If we treat the current focus on stronger harnesses and tighter diff-first review as only one possible response to implementation abundance, what alternative organizing principle—such as contract-centric product engines, outcome-verified features, or UX-owned interface charters—might better govern the ambition frontier and review bottleneck in agent-first teams, and what failure modes would that alternative expose that the harness-centric frame currently hides?
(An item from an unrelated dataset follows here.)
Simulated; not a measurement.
{"formula": "N3S4O2F", "space_group": "P2_1/c", "property": "electric field gradients and quadrupole couplings", "method": {"name": "r²SCAN+rVV10", "program": "dft", "known_error": "In our tests on 74 crystals, 83 quadrupole couplings of various elements lay typically 10% from the measured ones, and within 25% four times in five, though small ones can be far off."}, "notes": ["The gradients are for atoms at rest. Vzz is the tensor's principal value of largest size. A coupling is the size of eQVzz/h, for the isotope's tabulated quadrupole moment Q (Stone, IAEA, INDC(NDS)-0833, 2021). A site's number counts its element's sites in the structure's order.", "The remaining notes are on the crystal's structure and ground state.", "In a crystal of molecules, the gap in r²SCAN+rVV10 was typically 35 to 45% narrower than by G₀W₀ in our tests."], "caution": "Some of these results are doubtful; see the notes after them.", "structure": {"cell": {"a": 7.832, "b": 5.245, "c": 16.455, "beta": 112.09}, "sites": [["N", "4e", 0.1134, 0.1683, 0.2234], ["N", "4e", 0.2234, 0.0019, 0.541], ["N", "4e", 0.294, 0.5635, 0.2134], ["S", "4e", 0.0323, 0.729, 0.8692], ["S", "4e", 0.1443, 0.5879, 0.1131], ["S", "4e", 0.2963, 0.182, 0.7707], ["S", "4e", 0.3447, 0.2486, 0.0483], ["O", "4e", 0.3181, 0.1614, 0.9625], ["O", "4e", 0.3432, 0.0722, 0.1146], ["F", "4e", 0.4542, 0.6358, 0.914]], "relaxed_in": "r²SCAN+rVV10", "starting_structure": "a measured one from the Crystallography Open Database"}, "values": {"sites": {"N1": {"Vzz_1e21_V_per_m2": -6.06, "asymmetry": 0.49, "Vzz_axis": "at 60° to its shortest bond (to S)", "isotope": "14N", "quadrupole_coupling_size_MHz": 3.0, "highest_NQR_line_MHz": 2.62}, "N2": {"Vzz_1e21_V_per_m2": 8.13, "asymmetry": 0.32, "Vzz_axis": "at 28° to its shortest bond (to S)", "isotope": "14N", "quadrupole_coupling_size_MHz": 4.02, "highest_NQR_line_MHz": 3.33}, "N3": {"Vzz_1e21_V_per_m2": 7.16, "asymmetry": 0.34, "Vzz_axis": "at 33° to its shortest bond (to S)", "isotope": "14N", "quadrupole_coupling_size_MHz": 3.54, "highest_NQR_line_MHz": 2.96}, "S1": {"Vzz_1e21_V_per_m2": 21.1, "asymmetry": 0.99, "isotope": "33S", "quadrupole_coupling_size_MHz": 35.4, "highest_NQR_line_MHz": 20.4}, "S2": {"Vzz_1e21_V_per_m2": -20.1, "asymmetry": 0.28, "isotope": "33S", "quadrupole_coupling_size_MHz": 33.7, "highest_NQR_line_MHz": 17.1}, "S3": {"Vzz_1e21_V_per_m2": 17.9, "asymmetry": 0.4, "isotope": "33S", "quadrupole_coupling_size_MHz": 30.1, "highest_NQR_line_MHz": 15.4}, "S4": {"Vzz_1e21_V_per_m2": 9.14, "asymmetry": 0.53, "isotope": "33S", "quadrupole_coupling_size_MHz": 15.3, "highest_NQR_line_MHz": 8.03}, "O1": {"Vzz_1e21_V_per_m2": 12.0, "asymmetry": 0.17, "isotope": "17O", "quadrupole_coupling_size_MHz": 7.4, "highest_NQR_line_MHz": 2.21}, "O2": {"Vzz_1e21_V_per_m2": 11.9, "asymmetry": 0.14, "isotope": "17O", "quadrupole_coupling_size_MHz": 7.34, "highest_NQR_line_MHz": 2.19}, "F": {"Vzz_1e21_V_per_m2": 23.7, "asymmetry": 0.04}}}, "ground_state": {"method": "r²SCAN+rVV10", "program": "dft", "energy_above_hull_meV_per_atom": 308, "magnetic_order": "none"}, "notes_on_the_results": {"notes": ["By Löwdin's projections, N1's p orbital along the axis of Vzz holds 1.55 electrons, and the two across it 1.23 each on average; N2's p orbital along the axis of Vzz holds 1.14 electrons, and the two across it 1.57 each on average; N3's p orbital along the axis of Vzz holds 1.12 electrons, and the two across it 1.51 each on average. These counts move charge from anions to cations, so they compare only between sites with like neighbours, and to about 0.03 electron. In our tests such counts followed large changes of a gradient, but not always those of about 10%.", "Where the asymmetry is near 1, Vzz's sign and axis say little.", "The remaining notes are on the crystal's structure and ground state.", "Its volume ends 5% smaller than in the measured structure from which it began. The calculation leaves out thermal and zero-point expansion."]}, "run_times": {"this_property": ["r²SCAN+rVV10 single point with electric field gradients (40 atoms, 72 k-points): 25 s on 16 vCPUs (AMD EPYC).", "r²SCAN+rVV10 single point (40 atoms, 72 k-points): 54 s on 16 vCPUs (Intel Xeon).", "Together these used 21 vCPU-minutes."]}}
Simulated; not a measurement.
{"formula": "NiI2F2", "space_group": "Cmmm", "property": "orbital make-up of the electronic states", "method": {"name": "r²SCAN+U+rVV10 (U = 2.4 eV on Ni), with Löwdin's projections of the states", "program": "our DFT code", "known_error": "In our tests on eleven compounds of Cr to Ni, VASP's U, which acts on other orbitals than our DFT code's, gave the d states 1 to 9 points more of the valence edge, in one made the lowest empty state another band's, and moved the d states' centre up by up to 0.4 eV and the anion's p down by up to 0.6 in the five where those were compared, while another choice of orbitals often changes a share by 10 to 60% of itself."}, "notes": ["Our DFT code projects the states on free atoms' orbitals, made orthogonal by Löwdin's method, and our own script averages over energy, so counts and shares are approximate.", "A shell's centre is the mean energy of the middle 80% of its filled states, over all its element's atoms, and its marks are the means around their 10% and 90% points. Its count includes its share of the bonds, so a formally empty shell has one too.", "What a shell has below the lowest energy that is counted, as in the 2s bands of N, O and F, is left out, so its count can be short.", "Energies are from the Fermi level, and states are counted down to −12 eV. A shell may have gaps between its marks, so its centre is a mean and needn't be a level. Weight in a distant band can pull a mark far out, and the centre too.", "The U lowers the filled states of the shell that it acts on and raises the empty ones, so these figures depend on its size.", "Densities of states are of both spins, and are converged to about 5%, except beside narrow peaks and in dips. Those at the Fermi level are averaged over about 0.1 eV, so beside a steep edge they take in its tail.", "The rest of the states lies in shells that aren't named, such as most elements' outer s, or in no orbital, as between the atoms. Most metals' empty p shells aren't projected on, so their neighbours' counts and shares take in part of that weight.", "These states are calculated without spin–orbit coupling, which would split I 5p.", "The remaining notes are on the crystal's structure and ground state.", "r²SCAN+U+rVV10 can choose the wrong magnetic order, or give one to a crystal that really has none."], "caution": "The crystal's structure or ground state is in some doubt; see the notes after the results.", "structure": {"cell": {"a": 6.277, "b": 7.861, "c": 3.976}, "sites": [["Ni", "2a", 0, 0, 0], ["I", "4j", 0, 0.2474, 0.5], ["F", "4g", 0.2876, 0, 0]], "relaxed_in": "r²SCAN+U+rVV10 (U = 2.4 eV on Ni)", "starting_structure": "a calculated one from the Open Quantum Materials Database"}, "values": {"filled_shells": {"Ni 3d": {"electrons_per_atom": 8.2, "centre_eV": -3.65, "lower_mark_eV": -5.4, "upper_mark_eV": -1.4}, "I 5p": {"electrons_per_atom": 4.8, "centre_eV": -2.44, "lower_mark_eV": -4.9, "upper_mark_eV": -0.6}, "F 2p": {"electrons_per_atom": 5.7, "centre_eV": -3.19, "lower_mark_eV": -5.2, "upper_mark_eV": -1.2}}, "states_at_the_fermi_level_per_eV_per_atom": 0.57, "mean_states_per_eV_per_atom_in_ranges_from_the_fermi_level": {"−1.5 to 0 eV": 0.83, "−0.3 to 0 eV": 0.49, "0 to 0.3 eV": 0.48, "0 to 1.5 eV": 0.18}, "shares_at_the_fermi_level_percent": {"I 5p": 57, "F 2p": 24, "Ni 3d": 17, "the rest": 2}, "states_at_the_fermi_level_per_eV_per_atom_of_its_element": {"Ni 3d": 0.5, "I 5p": 0.82, "F 2p": 0.34}}, "ground_state": {"method": "r²SCAN+U+rVV10", "program": "our DFT code", "energy_above_hull_meV_per_atom": 492, "magnetic_order": "ferromagnetic"}, "notes_on_the_results": {"notes": ["Within 1.5 eV of the Fermi level the density of states, per eV and atom and averaged over about 0.1 eV, is highest (1.42) at −1.45 eV. It stays above half of that from −2.12 to −0.68 eV, which reaches beyond those 1.5 eV. Within 1.5 eV of the Fermi level it is lowest (0.091) at +0.75 eV.", "The remaining notes are on the crystal's structure and ground state.", "The electrons with a U may settle in several states, and this is the lowest that a search found in this cell.", "The crystal comes out as a metal with its U, which suits insulators: a U favours moments, and an order of charges or orbitals that would open a gap can be missed."]}, "run_times": {"this_property": ["Our DFT code, r²SCAN+U+rVV10 single point with density of states, 2 runs (5 atoms, 3,332-point k-mesh for the density of states, spin-polarised): 48 s (441 k-points) and 55 s (1,694 k-points) on 16 vCPUs (Intel Xeon)."]}}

dhh-agent-first-software-craft | Updated at

Answer

A useful alternative is an outcome-verified contract engine: organize work around small, named behavior contracts with explicit, measurable outcomes, and let those contracts (not harness rules) govern ambition and review.

  1. Core idea
  • Every meaningful behavior ships as a contract: clear pre/post-conditions, UX intent, and 1–3 concrete checks (metrics, logs, scenarios).
  • Agents are free inside the contract; humans gate which contracts exist, change, or compose, and what counts as success.
  • Review bottleneck moves from “is this diff ok?” to “is this contract worth existing / changing, and are its checks good enough?”
  1. How it governs ambition frontier
  • You raise ambition by adding or widening contracts (new flows, stricter outcomes, cross-system behaviors), not by loosening harness rules.
  • Cheap experiments are reversible hunch probes that create temporary contracts with narrow scope and auto-expiry.
  • Opinionated stacks and monoliths help by making contracts small and token-cheap (Rails actions, jobs, services).
  1. How it reshapes the review bottleneck
  • Primary review questions:
    • Is this contract coherent with product strategy and UX taste?
    • Are its checks strong enough that we trust agent-chosen implementations?
    • Does it cross risky domains (money, auth, migrations, vendor edges) that require stricter verification lanes?
  • Code review becomes lighter where contracts + checks are strong; heavier where they are weak or absent.
  1. What this exposes that harness-centrism hides
  • Outcome under-specification: many teams rely on style/tests but have fuzzy “what must never break” definitions. A contract engine forces this to the surface.
  • Misaligned success metrics: features that “look good in diff” but don’t move behavior or UX outcomes become obvious.
  • Review fatigue on outcomes: humans may be good at line-level review but weak at repeatedly judging “are these checks really enough?”
  • Contract sprawl: without pruning, you get hundreds of small contracts with stale checks, even if harness rules are clean.
  1. New failure modes vs harness-centric framing
  • Metric/UX gaming: teams overfit to what’s easy to check (latency, click-through) and under-specify subtle correctness, domain rules, or aesthetic fit.
  • Invisible coupling between contracts: many local contracts interact (e.g., discount rules + billing + analytics); agents change them independently and create emergent bugs.
  • Stale or weak checks: contracts look solid on paper but their tests/monitors rot; agents keep shipping “verified” changes that only satisfy outdated checks.
  • Outcome-review overload: seniors become the bottleneck on deciding/curating contracts and checks rather than on code, trading diff fatigue for product/metrics fatigue.
  1. How to encode this lightly in current practice
  • Add a tiny contract.md (or Rails-style contract: block) near key endpoints/jobs:
    • Purpose, inputs/outputs.
    • 1–3 scenarios or metrics that must hold.
    • Risk tags (money/auth/data-migration/etc.).
  • Harness reads these to:
    • Route diffs into lanes (strict vs light review) using risk tags.
    • Auto-run scenario scripts or checks.
    • Summarize contract impact in PRs for reviewers.